## Problem description:
Word for word, retype the first line of the records and every following line through the one containing "[DFT-r2SCAN] monoclinic MnBa2O3".

[Collected data entries]
[PET-OMAD-S (machine-learned potential)] Be3 Hg1 Te4 (P-43m, no. 215), +3% biaxial strain in the (110) plane: mean atomic volume = 26 Å^3/atom
[DFT-LDA] Cd3ZnS3Te (Pm): mean atomic volume = 25 Å^3/atom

Simulation summary

[DFT-r2SCAN] Pa2Rh6B in Fm-3m: volume = 15.3 Å³ per atom
[DFT-r2SCAN] monoclinic MnBa2O3 in C2/c: volume = 17.4 Å³ per atom; vs lab value: MnBa2O3 (Cc): volume = 17.88 Å³/atom (diffraction)
[DFT-PBE] hexagonal Co3Tc3BP2 in P-62m: volume = 11.2 Å³ per atom
[r2SCAN+D4] monoclinic C4H8N2S2 in C2/c: volume = 9.4 Å³ per atom; vs lab value: volume = 9.57 Å³/atom (273 K, diffraction)
[r2SCAN+U] NaLaNiMoO6 in R3: volume = 11.8 Å³ per atom
[DFT-r2SCAN] monoclinic LaLiP2 in P2_1/m: volume = 20.6 Å³ per atom
[DFT-r2SCAN] RbKPtC2 in P-3m1: volume = 25.1 Å³ per atom
[r2SCAN+U] monoclinic MoVLa2O6 in P2_1/c: volume = 12.8 Å³ per atom
[r2SCAN+D4] rhombohedral AsI3 in R-3: volume = 39.6 Å³ per atom; vs lab value: volume = 40.19 Å³/atom (diffraction)
[optB86b-vdW] SrSiI in P-3m1: volume = 31.7 Å³ per atom
[DFT-PBEsol] trigonal Ta2Ba4O9 in P-3m1: volume = 16.6 Å³ per atom; vs lab value: Ta2Ba4O9 (P63/m): volume = 17.83 Å³/atom (diffraction)
[DFT-r2SCAN] CrBe3 in P63/mmc: volume = 9.1 Å³ per atom
[DFT-r2SCAN] tetragonal ZnCoMnGe in I-4m2: volume = 13.0 Å³ per atom
[DFT-r2SCAN] cubic AlSrKH6 in F-43m: volume = 12.4 Å³ per atom
[DFT-PBE] cubic MgCs2SiO4 in F-43m: volume = 17.9 Å³ per atom
[DFT-r2SCAN] Mg2Ir2Si in C2/c, no spin: volume = 17.2 Å³ per atom
[DFT-r2SCAN] triclinic NbReO10P2 in P-1: volume = 12.4 Å³ per atom
[DFT-PBE] AgRuF7 in Imma: volume = 18.8 Å³ per atom; vs lab value: AgRuF7 (P21/c): volume = 14.41 Å³/atom (diffraction)
[DFT-PBE] orthorhombic InAu3Cs2 in Pmma: volume = 32.3 Å³ per atom
[DFT-r2SCAN] rhombohedral Ag2Lu2CaS5 in R3m: volume = 22.6 Å³ per atom
[DFT-r2SCAN] cubic ZnRhCoFe in F-43m: volume = 12.4 Å³ per atom
[r2SCAN+rVV10] MoHg2P2S2 in P-3m1: volume = 20.8 Å³ per atom
[r2SCAN+U] Rb3Ni2AuF9 in P4/mmm: volume = 15.1 Å³ per atom
[DFT-r2SCAN] orthorhombic BiAuLu in Pnma: volume = 25.0 Å³ per atom
[DFT-r2SCAN] orthorhombic PdK2Te2 in Immm: volume = 32.8 Å³ per atom
[DFT-r2SCAN] rhombohedral Ti4ZrC5 in R-3m: volume = 10.7 Å³ per atom
[r2SCAN+U] CdNiF4 in P21/c: volume = 12.9 Å³ per atom
[r2SCAN+rVV10] triclinic InTlSi2Se6 in P1: volume = 27.1 Å³ per atom
[DFT-r2SCAN] tetragonal InKO2 in I-42d: volume = 17.9 Å³ per atom
[HSEsol] orthorhombic AlNaPoTe in I2_12_12_1: volume = 34.2 Å³ per atom
[r2SCAN+rVV10] monoclinic potassium hexafluoroyttrate: volume = 18.1 Å³ per atom
[DFT-r2SCAN] hexagonal TlYLi in P-62m: volume = 24.0 Å³ per atom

## Exercise solution:
[PET-OMAD-S (machine-learned potential)] Be3 Hg1 Te4 (P-43m, no. 215), +3% biaxial strain in the (110) plane: mean atomic volume = 26 Å^3/atom
[DFT-LDA] Cd3ZnS3Te (Pm): mean atomic volume = 25 Å^3/atom

Simulation summary

[DFT-r2SCAN] Pa2Rh6B in Fm-3m: volume = 15.3 Å³ per atom
[DFT-r2SCAN] monoclinic MnBa2O3 in C2/c: volume = 17.4 Å³ per atom; vs lab value: MnBa2O3 (Cc): volume = 17.88 Å³/atom (diffraction)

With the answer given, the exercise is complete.